— INSTRUCTIONS FOR THE TASK —
The answer must consist only of the lines from the line with "CdV2P4O14 (P-1) by" to the line with "Zr₂Ni₃O₈ (C2/c, #15)", both included, exactly as they stand below.
══════════════════════════════
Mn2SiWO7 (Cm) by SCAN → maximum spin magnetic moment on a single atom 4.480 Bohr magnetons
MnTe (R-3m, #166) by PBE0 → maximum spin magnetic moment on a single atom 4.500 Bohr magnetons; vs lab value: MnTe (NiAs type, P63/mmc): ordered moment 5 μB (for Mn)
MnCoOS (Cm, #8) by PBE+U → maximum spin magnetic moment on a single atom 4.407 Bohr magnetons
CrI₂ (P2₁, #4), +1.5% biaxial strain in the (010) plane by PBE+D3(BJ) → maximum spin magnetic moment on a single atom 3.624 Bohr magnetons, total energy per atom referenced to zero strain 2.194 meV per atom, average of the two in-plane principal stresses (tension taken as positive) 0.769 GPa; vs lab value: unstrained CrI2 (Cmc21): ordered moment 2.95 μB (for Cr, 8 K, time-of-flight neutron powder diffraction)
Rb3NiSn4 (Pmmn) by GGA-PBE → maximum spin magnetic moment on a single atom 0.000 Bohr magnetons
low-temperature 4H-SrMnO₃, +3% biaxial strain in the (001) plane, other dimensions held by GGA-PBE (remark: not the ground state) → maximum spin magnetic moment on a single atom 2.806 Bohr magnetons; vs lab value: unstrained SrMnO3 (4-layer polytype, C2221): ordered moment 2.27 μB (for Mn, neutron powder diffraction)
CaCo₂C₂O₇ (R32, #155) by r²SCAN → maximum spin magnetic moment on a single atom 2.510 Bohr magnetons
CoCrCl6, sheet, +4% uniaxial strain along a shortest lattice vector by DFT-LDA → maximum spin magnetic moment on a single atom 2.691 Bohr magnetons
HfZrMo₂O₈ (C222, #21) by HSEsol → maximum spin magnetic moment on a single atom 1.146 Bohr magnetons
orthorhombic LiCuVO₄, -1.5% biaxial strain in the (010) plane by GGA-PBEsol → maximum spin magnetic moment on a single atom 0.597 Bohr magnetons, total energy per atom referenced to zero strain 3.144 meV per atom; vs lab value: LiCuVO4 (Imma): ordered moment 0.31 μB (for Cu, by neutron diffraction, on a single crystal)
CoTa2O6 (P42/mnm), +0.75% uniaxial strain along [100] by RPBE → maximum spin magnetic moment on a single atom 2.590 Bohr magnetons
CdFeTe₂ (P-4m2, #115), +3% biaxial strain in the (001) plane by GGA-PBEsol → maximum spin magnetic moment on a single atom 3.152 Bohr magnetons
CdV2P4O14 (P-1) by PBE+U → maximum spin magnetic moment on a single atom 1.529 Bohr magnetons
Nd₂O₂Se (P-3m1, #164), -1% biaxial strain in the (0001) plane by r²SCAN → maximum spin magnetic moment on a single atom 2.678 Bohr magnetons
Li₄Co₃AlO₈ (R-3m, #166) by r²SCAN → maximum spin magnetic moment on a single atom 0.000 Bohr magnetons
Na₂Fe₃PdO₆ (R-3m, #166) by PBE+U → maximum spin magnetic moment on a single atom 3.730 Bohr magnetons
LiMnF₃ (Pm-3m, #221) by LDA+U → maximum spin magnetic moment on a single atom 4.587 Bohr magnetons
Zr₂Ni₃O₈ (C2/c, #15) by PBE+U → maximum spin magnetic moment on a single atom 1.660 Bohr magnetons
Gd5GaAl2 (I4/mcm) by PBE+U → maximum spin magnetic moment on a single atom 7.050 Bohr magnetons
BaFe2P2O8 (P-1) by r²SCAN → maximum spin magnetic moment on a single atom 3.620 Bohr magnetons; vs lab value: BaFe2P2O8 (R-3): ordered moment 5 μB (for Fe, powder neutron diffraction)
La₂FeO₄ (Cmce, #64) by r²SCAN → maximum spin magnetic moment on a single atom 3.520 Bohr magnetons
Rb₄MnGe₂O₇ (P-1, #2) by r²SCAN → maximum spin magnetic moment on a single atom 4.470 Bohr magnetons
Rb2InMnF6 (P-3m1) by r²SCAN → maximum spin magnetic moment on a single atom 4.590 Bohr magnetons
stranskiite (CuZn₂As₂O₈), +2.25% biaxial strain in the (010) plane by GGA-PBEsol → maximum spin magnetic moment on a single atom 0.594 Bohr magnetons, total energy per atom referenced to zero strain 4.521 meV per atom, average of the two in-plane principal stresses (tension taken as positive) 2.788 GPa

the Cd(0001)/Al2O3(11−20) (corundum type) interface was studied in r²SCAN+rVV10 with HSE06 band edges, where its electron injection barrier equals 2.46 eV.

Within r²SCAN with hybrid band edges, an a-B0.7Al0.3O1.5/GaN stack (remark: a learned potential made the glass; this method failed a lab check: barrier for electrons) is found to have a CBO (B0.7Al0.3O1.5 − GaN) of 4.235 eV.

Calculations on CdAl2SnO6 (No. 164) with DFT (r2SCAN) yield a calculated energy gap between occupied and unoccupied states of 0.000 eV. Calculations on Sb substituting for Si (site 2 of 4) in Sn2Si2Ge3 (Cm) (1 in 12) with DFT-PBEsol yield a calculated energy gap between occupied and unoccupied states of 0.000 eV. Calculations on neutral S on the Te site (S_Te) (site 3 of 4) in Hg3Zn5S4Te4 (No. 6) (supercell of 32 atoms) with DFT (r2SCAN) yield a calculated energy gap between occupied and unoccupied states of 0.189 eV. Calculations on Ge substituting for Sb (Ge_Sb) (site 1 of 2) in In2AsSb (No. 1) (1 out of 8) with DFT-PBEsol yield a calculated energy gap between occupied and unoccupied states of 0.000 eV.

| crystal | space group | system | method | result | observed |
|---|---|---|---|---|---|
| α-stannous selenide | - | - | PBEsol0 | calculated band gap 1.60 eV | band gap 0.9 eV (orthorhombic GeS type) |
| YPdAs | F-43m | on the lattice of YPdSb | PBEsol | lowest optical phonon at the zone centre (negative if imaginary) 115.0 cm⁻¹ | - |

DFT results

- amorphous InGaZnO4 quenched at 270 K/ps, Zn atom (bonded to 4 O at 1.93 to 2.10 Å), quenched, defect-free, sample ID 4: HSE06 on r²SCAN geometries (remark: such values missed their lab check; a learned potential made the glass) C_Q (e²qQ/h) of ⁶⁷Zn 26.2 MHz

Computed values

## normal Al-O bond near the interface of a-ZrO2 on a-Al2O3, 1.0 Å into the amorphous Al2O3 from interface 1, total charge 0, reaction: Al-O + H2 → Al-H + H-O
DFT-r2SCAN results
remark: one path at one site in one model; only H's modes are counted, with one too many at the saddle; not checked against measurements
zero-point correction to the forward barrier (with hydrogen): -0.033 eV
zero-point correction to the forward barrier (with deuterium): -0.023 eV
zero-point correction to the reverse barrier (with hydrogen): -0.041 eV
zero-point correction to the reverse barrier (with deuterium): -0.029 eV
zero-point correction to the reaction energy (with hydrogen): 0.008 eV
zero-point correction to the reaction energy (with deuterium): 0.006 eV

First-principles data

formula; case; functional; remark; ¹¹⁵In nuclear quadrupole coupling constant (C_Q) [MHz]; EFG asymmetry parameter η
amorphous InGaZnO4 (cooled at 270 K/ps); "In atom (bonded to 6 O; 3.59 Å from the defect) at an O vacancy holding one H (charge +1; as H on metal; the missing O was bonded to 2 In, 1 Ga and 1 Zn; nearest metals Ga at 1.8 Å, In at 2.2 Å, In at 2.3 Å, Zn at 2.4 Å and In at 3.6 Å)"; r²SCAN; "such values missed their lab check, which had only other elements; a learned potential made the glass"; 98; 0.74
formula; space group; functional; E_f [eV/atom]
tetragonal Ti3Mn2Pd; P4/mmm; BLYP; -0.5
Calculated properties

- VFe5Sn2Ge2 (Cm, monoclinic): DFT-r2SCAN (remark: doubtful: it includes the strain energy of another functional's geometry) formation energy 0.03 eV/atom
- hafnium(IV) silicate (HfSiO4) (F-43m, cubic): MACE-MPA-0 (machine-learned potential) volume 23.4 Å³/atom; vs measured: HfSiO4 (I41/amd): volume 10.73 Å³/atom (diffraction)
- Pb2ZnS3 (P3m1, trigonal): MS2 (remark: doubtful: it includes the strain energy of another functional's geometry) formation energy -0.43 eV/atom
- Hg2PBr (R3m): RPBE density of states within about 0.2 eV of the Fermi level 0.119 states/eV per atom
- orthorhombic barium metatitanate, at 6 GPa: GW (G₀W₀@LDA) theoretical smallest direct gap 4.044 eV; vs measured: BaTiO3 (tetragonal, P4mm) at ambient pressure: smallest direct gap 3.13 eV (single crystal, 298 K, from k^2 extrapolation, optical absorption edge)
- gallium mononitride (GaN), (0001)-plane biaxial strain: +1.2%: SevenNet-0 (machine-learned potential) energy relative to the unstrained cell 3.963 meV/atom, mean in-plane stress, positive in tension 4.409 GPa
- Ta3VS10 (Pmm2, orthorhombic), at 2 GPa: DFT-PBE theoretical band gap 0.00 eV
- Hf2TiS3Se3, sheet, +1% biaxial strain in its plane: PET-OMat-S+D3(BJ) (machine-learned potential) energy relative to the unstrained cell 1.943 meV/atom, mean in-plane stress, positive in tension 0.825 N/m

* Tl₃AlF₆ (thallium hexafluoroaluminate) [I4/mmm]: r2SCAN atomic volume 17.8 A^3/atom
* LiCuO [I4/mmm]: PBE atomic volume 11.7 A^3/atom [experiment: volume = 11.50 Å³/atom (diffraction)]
══════════════════════════════
— SOLVED EXERCISE —
CdV2P4O14 (P-1) by PBE+U → maximum spin magnetic moment on a single atom 1.529 Bohr magnetons
Nd₂O₂Se (P-3m1, #164), -1% biaxial strain in the (0001) plane by r²SCAN → maximum spin magnetic moment on a single atom 2.678 Bohr magnetons
Li₄Co₃AlO₈ (R-3m, #166) by r²SCAN → maximum spin magnetic moment on a single atom 0.000 Bohr magnetons
Na₂Fe₃PdO₆ (R-3m, #166) by PBE+U → maximum spin magnetic moment on a single atom 3.730 Bohr magnetons
LiMnF₃ (Pm-3m, #221) by LDA+U → maximum spin magnetic moment on a single atom 4.587 Bohr magnetons
Zr₂Ni₃O₈ (C2/c, #15) by PBE+U → maximum spin magnetic moment on a single atom 1.660 Bohr magnetons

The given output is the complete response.